Tuesday, April 7, 2009

April 7, 2009 @ 7:59am

It happened around 3:00pm, it dawned on me that I had not done my morning pages. I was so focused on sewing the buttons on this coat that I rarely wear but actually was a good coat for what I was wearing or in truth, what I was trying to hide. And then I call myself focused on preparing for this interview today. I was many places this morning, meandering over this and that but in reality, it is the morning rant that keeps me in alignment and I felt off kilter all day. Yet, I am here, I'm alive and feeling good. My spirits are high and I am grateful for a wonderful day.
I'm coming more and more into myself, more and more into a deeper understanding of who I am and what I want with my life. It became clear to me today that I don't want to sit on my behind for 8 hours a day, that's not going to work for me. I want to move around, do different things and I want to be on my feet, move this body of mine and get outside more. I'm feeling especially fat today which might be the impetus of this need for movement. Also, I'm really excited about spring although with fresh new snow on the ground, I remain helpful, I mean hopeful but maybe the word help is right By thinking spring, I am moving spring into being and it is this deeply rooted hope that helps spring want to come into full submission. What I enjoy most is the sun, the rays that fall upon this earth in symmetry and in sync with all that appears. I love it when the light of the sun makes the world seem open, simple and bright. I can only sing my favorite song, you are the sunshine of my life. I have this connection to the solar plexus of our timid universe, I bemoan her strength in the summer and beg for her presence in the winter. She is beholden to us yet it is merely an offer, effortless and divine.

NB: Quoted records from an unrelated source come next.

{"compound": "triclinic Re3Ti5Sr8O24", "space_group": "P1", "method": "ML-r2SCAN+U", "valence-band separation Ev1 − Ev2 within the VBM spin channel [eV]": 0.06}
{"compound": "rhombohedral PbMn4Fr2I6Br6", "space_group": "R-3m", "method": "ML-r2SCAN+U+rVV10", "valence-band separation Ev1 − Ev2 within the VBM spin channel [eV]": 0.05}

Properties predicted by machine learning for known or invented materials (not first-principles results).

We ran ML-hybrid DFT (HSE06) on CaSn(SO4)2 (Amm2) and found that its refr. index is 1.7.
When Ag2MnCl6 (R-3) is calculated with ML-hybrid DFT (HSE06), the refr. index is 2.3.
When Mg7ZrGa14CuS31 (C2) is calculated with ML-hybrid DFT (HSE06), the refr. index is 2.3.
We ran ML-hybrid DFT (HSE06) on BaAl2CoRu2O8 (I-42m) and found that its refr. index is 2.3.
When WSc2O6 (C2/m) is calculated with ML-hybrid DFT (HSE06), the refr. index is 2.2.
We ran ML-hybrid DFT (HSE06) on CsP4F13 (I-4) and found that its refr. index is 1.40.
We ran ML-DFT (r2SCAN) on FrNa3Co2H12 (Fd-3m) and found that its refr. index is 1.9.
When ordered In0.25Sc0.75N (P1) is calculated with ML-hybrid DFT (HSE06), the refr. index is 2.7.
We ran ML-hybrid DFT (HSE06) on C7H8O2 (P21/c) and found that its refr. index is 1.62.
We ran ML-DFT (r2SCAN) on Sr3Al3SbSi2O14 (P321) and found that its refr. index is 1.7.
When HfGe4O10 (Pnnm) is calculated with ML-HSE06, on the structure from r2SCAN+U, of the electrons alone, at long wavelengths, the refr. index is 2.0.
When ZrTiHg2O5 (P-1) is calculated with ML-DFT (r2SCAN), the refr. index is 2.5.
We ran ML-PBE0, of the electrons alone, at long wavelengths on Zn2SF2 (P-3m1) and found that its refr. index is 1.9.
We ran ML-r2SCAN, of the electrons alone, at long wavelengths on Sr3SnO4 (R3m) and found that its refr. index is 2.1.
When InB5O8(OH)2 (C2) is calculated with ML-DFT (r2SCAN), the refr. index is 1.7.
When K3TaTe2Se2 (C2/m) is calculated with ML-r2SCAN and r2SCAN+rVV10, the refr. index is 2.1.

IrTa4Sc2Ca2O18 (space group No. 5)
functional: ML-HSE06 hybrid DFT
optical dielectric constant: 4.82

In5Y3O12 (space group No. 230)
functional: ML-r2SCAN meta-GGA
optical dielectric constant: 4.20

calcium orthosilicate (space group No. 15)
functional: ML-HSE06 hybrid DFT
optical dielectric constant: 2.85

VLiNa2S4 (space group No. 70)
functional: ML-HSE06 hybrid DFT
optical dielectric constant: 4.17

NaBiLa2S5 (space group No. 36)
functional: ML-r2SCAN and r2SCAN+rVV10
optical dielectric constant: 7.67

neodymium dioxymonocarbonate (space group No. 63)
functional: ML-r2SCAN meta-GGA
optical dielectric constant: 3.58

phosphorus(V) sulfide (space group No. 2)
functional: ML-r2SCAN meta-GGA
r2SCAN electronic dielectric constant: 4.40

Ac2RbCsSe4 (space group No. 12)
functional: ML-HSE06 hybrid DFT
optical dielectric constant: 4.49

Sc2NiBaS4 (space group No. 63)
functional: ML-r2SCAN and r2SCAN+rVV10
optical dielectric constant: 9.4

CuYCaTeS2 (space group No. 63)
functional: ML-HSE06 hybrid DFT
optical dielectric constant: 6.24

Ru2MgSr3O9 (space group No. 14)
functional: ML-HSE06 hybrid DFT
optical dielectric constant: 5.27

Ta2Ni2O7 (space group No. 12)
functional: ML-HSE06 hybrid DFT
optical dielectric constant: 3.91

I get more poetic in the evening because my mind is winding down, I release the need to control the word, the sentence structure or the thought. I am loose in my communication. I am exposed for all to witness with my unfettered desires. I'm tipping into this way of being that feels a bit different than anything that I know and I feel a calming power drizzle over my being. The last time I felt this way was when I was a kid and full of unknowing, full of un-conditioning and full of endlessness. When I was a kid, I could dream of flying like the people on the Jetsons, I could imagine having super powers like wonder woman and I could act out being whatever I wanted to be. It's adulthood and it's tight hold on creative expression and impossible thoughts, I get tired of being grown up because it's boring and feels like a prison sentence. Responsibility is nothing more than the bars on a cell that prevent me from stepping out of line, even is that something is good for the planet or positive for mankind. Following the social rules is the true prison cell, the place where I confine myself to behavior suitable or within cultural standards. People lie likes it's nothing and this is socially acceptable and then when I tell the truth, I'm considered crazy. People hold back on what they really want and I attempt the impossible and I'm considered mental insane. And people pretend to love God but blame the devil for all there wrong doing but when I meditate, communicate the presence of the holy spirit as the air I breathe, something is wrong with me, I am too esoteric or too out there. No I am in here, I am within my reality, the truth of who I am and it's free of drama but don't hate me for peace.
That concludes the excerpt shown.